The most important thing about backups is being able to recover data. You regularly perform backups hoping you won't need them, but when you do, you want to get your data back as soon as possible. OpenIO SDS is the perfect backup repository for several reasons, and in this article I'll analyze the most important ones.
This might seem trivial, but object stores are perfect for storing both short- and long-term backups. System resiliency and reliability are much higher than with any other storage systems, and the same goes for data durability. At the same time, object stores usually offer a better $/GB than traditional backup appliances or filers.
Most backup appliances are scale-up. This means that when your infrastructure grows and you need to store more data, or retain data for a longer time, you'll need a larger model and an expensive forklift upgrade. With OpenIO SDS you just add a new node to the cluster and you get additional capacity in a matter of minutes.

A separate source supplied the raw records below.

{"formula": "HfTi2C3", "sg": "P-3m1", "xc": "DFT (r2SCAN)", "electronic density of states near the Fermi level (within about 0.4 eV) [states/eV per atom]": 0.137}
{"formula": "NbWSe4", "sg": "P-6m2", "case": "Cl substituting for Se (next to 3 W), 2.78% Cl", "xc": "PBE+D3(BJ)", "electronic density of states near the Fermi level (within about 0.4 eV) [states/eV per atom]": 0.355}
{"formula": "Si2CGe", "sg": "P3m1, trigonal", "case": "antimony incorporated on the germanium sublattice (SbGe), on 1 of 9 sublattice sites", "xc": "DFT (PBEsol)", "electronic density of states near the Fermi level (within about 0.4 eV) [states/eV per atom]": 0.265}
{"formula": "NbO", "sg": "Pm-3m, cubic", "xc": "LAK", "electronic density of states near the Fermi level (within about 0.4 eV) [states/eV per atom]": 0.352}
{"formula": "Nb4InC3", "sg": "P63/mmc, hexagonal", "xc": "DFT (PBE)", "electronic density of states near the Fermi level (within about 0.4 eV) [states/eV per atom]": 0.274}
{"formula": "NbWMo2S8", "sg": "P-6m2, hexagonal", "case": "indium incorporated on the molybdenum sublattice (InMo), on 1 of 8 sublattice sites", "xc": "optB88-vdW", "electronic density of states near the Fermi level (within about 0.4 eV) [states/eV per atom]": 0.332}
{"formula": "Mo2GaC MAX phase", "sg": "P63/mmc", "case": "W substituting for Mo, 25% W", "xc": "DFT (r2SCAN)", "electronic density of states near the Fermi level (within about 0.4 eV) [states/eV per atom]": 0.542}
{"formula": "FeNi6", "sg": "R-3m, rhombohedral", "case": "manganese incorporated on the nickel sublattice (MnNi) (site 1 of 3), with 16.7% manganese", "xc": "DFT (PBE)", "remark": "doubtful", "electronic density of states near the Fermi level (within about 0.4 eV) [states/eV per atom]": 1.482, "spin polarization ratio near the Fermi energy [%]": -34.20, "net μ_spin per cell [μB]": 2.276, "highest spin moment of any atom [μB]": 1.819}
{"formula": "Hf4Zr2CN5", "sg": "Cm, monoclinic", "xc": "vdW-DF-C09", "electronic density of states near the Fermi level (within about 0.4 eV) [states/eV per atom]": 0.283}
{"formula": "ordered Ta0.5Nb0.5Te2Se2", "sg": "P2, monoclinic", "xc": "DFT (PBEsol)", "electronic density of states near the Fermi level (within about 0.4 eV) [states/eV per atom]": 0.313, "ΔH_mix relative to TaNbTe8 (P422) and TaNbSe8 (P422) [meV/atom]": -3.570}
{"formula": "Li2ZnGe", "sg": "F-43m, cubic", "case": "indium incorporated on the zinc sublattice (InZn), on 1 of 8 sublattice sites", "xc": "DFT (PBE)", "remark": "doubtful", "electronic density of states near the Fermi level (within about 0.4 eV) [states/eV per atom]": 0.158}
{"formula": "CsCl-type MnHg", "sg": "Pm-3m", "xc": "DFT (PBE)", "electronic density of states near the Fermi level (within about 0.4 eV) [states/eV per atom]": 0.607, "highest spin moment of any atom [μB]": 3.871, "experiment": "ordered moment = 3.7 μB (powder, for Mn, neutron diffraction)"}
{"formula": "Ga4P3N", "sg": "P-43m", "xc": "DFT (PBE)", "remark": "doubtful", "electronic density of states near the Fermi level (within about 0.4 eV) [states/eV per atom]": 0.037}
{"formula": "NbMoS4", "sg": "Cm", "case": "Te substituting for S (site 3 of 4), 1 in 24", "xc": "GFN1-xTB (tight binding)", "remark": "doubtful: it relaxed to a cell whose proportions differ from the given one's by over 8%", "electronic density of states near the Fermi level (within about 0.4 eV) [states/eV per atom]": 0.628}
{"formula": "In3NAs2", "sg": "P3m1", "xc": "DFT (LDA)", "electronic density of states near the Fermi level (within about 0.4 eV) [states/eV per atom]": 0.133}
{"formula": "CuZr2", "sg": "C2/m, monoclinic", "xc": "DFT (PBE)", "electronic density of states near the Fermi level (within about 0.4 eV) [states/eV per atom]": 1.005}
{"formula": "HfZr3Nb2N6", "sg": "P-6m2", "case": "neutral Zr vacancy (site 1 of 2), 48-atom cell", "xc": "DFT (r2SCAN)", "electronic density of states near the Fermi level (within about 0.4 eV) [states/eV per atom]": 0.278}
{"formula": "Ru2PtAg", "sg": "P3m1, trigonal", "xc": "DFT (r2SCAN)", "electronic density of states near the Fermi level (within about 0.4 eV) [states/eV per atom]": 0.666}
{"formula": "Hf2MoSiC4", "sg": "P3m1, trigonal", "case": "tantalum incorporated on the hafnium sublattice (TaHf) (site 1 of 2), on 1 of 8 sublattice sites", "xc": "DFT (PBE)", "electronic density of states near the Fermi level (within about 0.4 eV) [states/eV per atom]": 0.533}
{"formula": "TiTaMo4", "sg": "Amm2", "case": "Nb substituting for Ti, 1 in 6", "xc": "DFT (r2SCAN)", "electronic density of states near the Fermi level (within about 0.4 eV) [states/eV per atom]": 0.653}
{"formula": "Ti2GeSi3", "sg": "C2", "case": "Ga substituting for Ge, 1 in 6", "xc": "DFT (PBEsol)", "electronic density of states near the Fermi level (within about 0.4 eV) [states/eV per atom]": 0.379}
{"formula": "ordered Hf0.25Ti0.75N", "sg": "C2/m, monoclinic", "case": "oxygen incorporated on the nitrogen sublattice (ON) (next to 2 Hf and 4 Ti), with 6.25% oxygen", "xc": "DFT (LDA)", "electronic density of states near the Fermi level (within about 0.4 eV) [states/eV per atom]": 0.396}
{"formula": "RbAsO3", "sg": "Pm-3m", "xc": "DFT (PBEsol)", "electronic density of states near the Fermi level (within about 0.4 eV) [states/eV per atom]": 0.308, "Voigt–Reuss–Hill shear modulus [GPa]": 115.3, "E_Hill [GPa]": 261.7, "stiffness matrix element C11 [GPa]": 245.8, "stiffness matrix element C12 [GPa]": 55.95, "stiffness matrix element C44 [GPa]": 131.4}
{"formula": "Au5CuSn6", "sg": "R-3, rhombohedral", "case": "neutral vacancy on the tin sublattice (VSn), 24 atoms/cell", "xc": "DFT (r2SCAN)", "electronic density of states near the Fermi level (within about 0.4 eV) [states/eV per atom]": 0.351}
{"formula": "Fe7Co", "sg": "Im-3m, cubic", "case": "manganese incorporated on the cobalt sublattice (MnCo), on 1 of 4 sublattice sites", "xc": "TPSS", "electronic density of states near the Fermi level (within about 0.4 eV) [states/eV per atom]": 0.804, "spin polarization ratio near the Fermi energy [%]": 24.86, "net μ_spin per cell [μB]": 68.61, "highest spin moment of any atom [μB]": 2.343}
{"formula": "CsTaTe3", "sg": "P63/mmc", "case": "Tl substituting for Cs, 1 in 6", "xc": "DFT (r2SCAN)", "remark": "doubtful: the cells may differ in a second way, such as a distortion that only some of them made, so their differences needn't come from the stated change", "electronic density of states near the Fermi level (within about 0.4 eV) [states/eV per atom]": 0.338}
{"formula": "Ta2Mo2CN3", "sg": "P3m1, trigonal", "case": "bismuth incorporated on the molybdenum sublattice (BiMo) (site 1 of 2), with 25% bismuth", "xc": "DFT (r2SCAN)", "electronic density of states near the Fermi level (within about 0.4 eV) [states/eV per atom]": 0.352}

Furthermore, thanks to Conscience technology, the nodes can be different from each other, allowing the user to mix different hardware generations and server types.
It's NFS compatible
With OpenIO SDS 18.04, we introduced OIO-FS V2, the new version of our file system connector. This makes it possible to write and read backup data with traditional interfaces, and this new version is much faster improving the speed of access. Even if your backup software doesn't support S3 as a primary target, OpenIO SDS has you covered.
It's screaming fast
We’ve demonstrated the performance of OpenIO SDS several times, and now, with OIO-FS, the file system interface is fast too. You can easily reach very high throughputs for faster backups and recoveries. And even more important is that, with OpenIO SDS, when you add a new node for additional capacity you get the improved performance there as well, immediately.
Depending on user needs, OpenIO SDS can be configured to support geo-distributed erasure coding or remote replication. This improves data recovery in case of disasters by storing copies of data in remote sites.
Backup is one of the many workloads you can run concurrently on OpenIO SDS. Because of its characteristics of mutli-tenancy, you can reserve resources for backups or share them with other applications. If you think of object storage as a single back-end infrastructure for all your secondary data needs, $/GB is improved further, as are performance and infrastructure manageability.
You can start with the free version of OpenIO SDS and build a backup repository in minutes. Then you can get access to our support subscriptions and OIO-FS later and get even more out of it!
OpenIO SDS has several advantages when compared to other backup targets, especially if you look at a solution that can last for the long term and can be the base for a variety of capacity-driven workloads.